I guess it's better to keep the letters, as for punctuation - I'm not sure.
Main variations are

  • … vs ...
  • ’ vs '
  • – vs -

There were some discussions about punctuation on NMA, but didn't reach a conclusion. Personally I prefer using ASCII variants if possible (except dash). Maybe use the vanilla (1.02d) text as the base to check if single ellipsis character, typographic apostrophe/quotation marks, etc. or simple typewriter/keyboard variants are used more, and standardize the rest with them (like simple majority votes)?

I think the inconsistency of punctuation became worse in RP due to various writers for different parts.

Some lines may use both types of characters, plus there are other corner cases, but in general this should be representative:

$grep -R '…' english | wc -l
2434
$ grep -R '\.\.\.' english | wc -l
3533

Ellipsis/triple dot is about equal. My problem with it is that I don't know how do people even type ellipsis. Do they create msg files in Word?

grep -R '’' english | wc -l
3746
$ grep -R "'" english | wc -l
17637

Ascii quote is much more prevalent, as expected.

grep -R '\—' english/ | wc -l
46
grep -R '-' english | wc -l
4514

It appears that I was mistaken about em dash, it's almost unused in the original, an in UP as well. But there are also en dashes, and they are also few:

$ grep -R '\–' english/ | wc -l
28

In fact, almost all em/en dashes seem to be coupled with hyphens, as in
{130}{}{I’m so bored -— none of these gauges work, anyhow.}
No idea how does one coin these together...

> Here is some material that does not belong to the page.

We ran GGA-PBEsol on the (001) surface of marrite (AgPbAsS3) (10.9 Å thick layer) and found that its electron affinity χ is 3.9 eV.
We ran LDA on Sr2HfTe4 (010) (Pbam, orthorhombic) (6.6 Å thick layer) and found that its electron affinity χ is 4.0 eV.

Next, there are some cases of double hyphens (which, as far as I understand, are usually used to represent em dash when it's not available):

grep -R '\-\-' english | wc -l
308

Lastly, here are all other non-ascii lines (in UP):

16:./english/dialog/hcmarcus.msg:76:{159}{}{How ‘bout more questions while I think it over.}
17:./english/dialog/hcmarcus.msg:93:{172}{mcs20}{Somebody busted two lunatics out of the jail in the bank. Find ‘em. Tell me and I'll stuff ‘em back in.}
18:./english/dialog/hcmarcus.msg:98:{176}{mcs21}{What exactly do you want? Okay. We've got some folks missing. No idea what's happened. Find ‘em, get $500.}
19:./english/dialog/fcgudpea.msg:53:{152}{}{I hear that the Emperor was only a façade for Ken Lee. }
20:./english/dialog/fcbadpea.msg:51:{150}{}{I hear that the Emperor was only a façade for Ken Lee. }
21:./english/dialog/hcfrank.msg:33: expected to forget about the past and live peaceful with ‘em. Not me! Live free or die!}
22:./english/dialog/hcfrank.msg:39: it to ‘em. Marcus is the ringleader of that whole circus.}
23:./english/dialog/hcfrank.msg:51:{133}{}{The law ‘round here is based on mutant love. Do you hate mutants?}
24:./english/dialog/kcggcust.msg:59:{162}{}{‘Bout time, tribal.}
25:./english/dialog/hcencha.msg:9:{105}{}{Me work ‘yere?}
26:./english/dialog/ncbarten.msg:21:{215}{}{You want two ½ ounce bags, or a canister?}
27:./english/dialog/gcfolk.msg:106:{282}{}{Nuke Vault City ‘til it glows!}
28:./english/dialog/ncmcgee.msg:110:# 13. GIVE McGEE BACK ½ (12)
29:./english/dialog/dcsheila.msg:20:{167}{}{I like ‘em big and dumb.}
30:./english/dialog/nccorbro.msg:461:{938}{}{::Sigh:: With the cube gone, maybe I should take up macramé.}

My problem with it is that I don't know how do people even type ellipsis. Do they create msg files in Word?

Dunno, maybe the word processor they used has auto correction. That could also explain the mixed em/en dashes+hyphens (software not smart enough to do a full correction or something).

Judging from the results I think ASCII variants should be used instead of typographic ones, including the used in abbreviations.

What about hyphen+dash hybrids, replace them with double hyphens?
They do look a little shorter:
Captura de pantalla de 2019-07-04 15-18-06

In game hyphen is 6px, en dash is 5px, and em dash is 8px.
I'd vote yes for replacing hyphen+dash hybrids with two hyphens. Or keep em dashes and replace all "two hyphens" and "hyphen+dash" with em dashes (and still replace single en dash with hyphen).

OK, let's try double hyphens. It's easy to change in needed.
If fact, thinking about it again, in all these cases, I'd prioritize whichever variant is easier on the eyes, even if it's contrary to the original.

So maybe revisit this later, if there are complaints.